I skip my usual early-morning routine and jump on my bike. It is just an hour up Kilmory Glen and down to Kilmory Bay. Astonishingly, I cross paths with the ginger-bearded “social housing guy” last seen disembarking from the ferry on Monday. He is crushed by a massive backpack, with a bin liner of gear under one arm and a bedding roll under the other. He must have been wild camping for the last five nights. But can only mutter a brief, indecipherable reply to my enquiry about how it has been. He tells me he has a ferry to catch. And bustles onward.





It is one long road to the beach. And I am glad to be doing it on a bike. At the end of the track is a cluster of buildings used for the deer-research program, and some ruins. And then a superlative sandy beach. Across the beach I catch sight of a group of deer. They take me in but are unperturbed. As I slowly walk towards them, I notice some of them have collar tags. It makes them look strangely unwild.
 








I realise that I am separated from the deer by a stream and it is almost as though they know this. I have to take off my walking boots to cross. A brief moment of agonising, foot-throbbing cold. The other side, I follow a deer track across the squishy sand. On the horizon, their summits in cloud, I look towards the Black Cuillen, on Skye. (And I realise what I have been seeing from Kinloch Bay has in fact been Knoydart, on the mainland, not – as I had thought – the Cuillen.) To the west is the island of Canna.










It is a spellbinding place, and I hope I might get back there again this trip. But I am hungry, and know that rain is on the way, so I reluctantly set off back along the track. This time my encounter with humanity is three yomping lads, again carrying unenviable loads. They are heading to the same bothy as my housemates. So it looks as though they are going to be cosy there tonight, with the rain pitter pattering.




At the bunkhouse, I get into a strange conversation with Simon, whose narrative around his perceived ill treatment is causing him in a lot of suffering. Again, nothing I say, seems to be helpful.

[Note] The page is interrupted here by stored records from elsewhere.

## monoclinic Cr3C2 in P21/m, C–Cr antisite pair, charge: 0
ML-r²SCAN results
site-exchange energy for two neighboring atoms: 6.27 eV

## Zn5Se4S in R3m
ML-r²SCAN results
average linear thermal expansion coefficient at 300 K: 7.8 ppm/°C

## trigonal GdLiTe2 in P3m1
ML-r²SCAN results
electron band mass: 1.04 mₑ

## orthorhombic Zn3La2Ge in Fmmm
ML-r²SCAN results
formation enthalpy: -0.59 eV atom⁻¹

Yesterday we had all placed an order for patisseries from the Mallaig bakery. But it turns out the season has ended. I mitigate my disappointment with a trip to the village shop where I’ve just realised they do coffee. I celebrate the weekend with coffee and chocolate brownie and chat to Stuart, who took over running the place with his partner last summer.





Back at the bunkhouse, I notice my chain is beginning to rust and I am on the way to yet another chain replacement. I do what I can with my bike-cleaning brush and a smidge of oil. And then the rain closes in seriously. I take refuge in the cosiness and privacy of my room.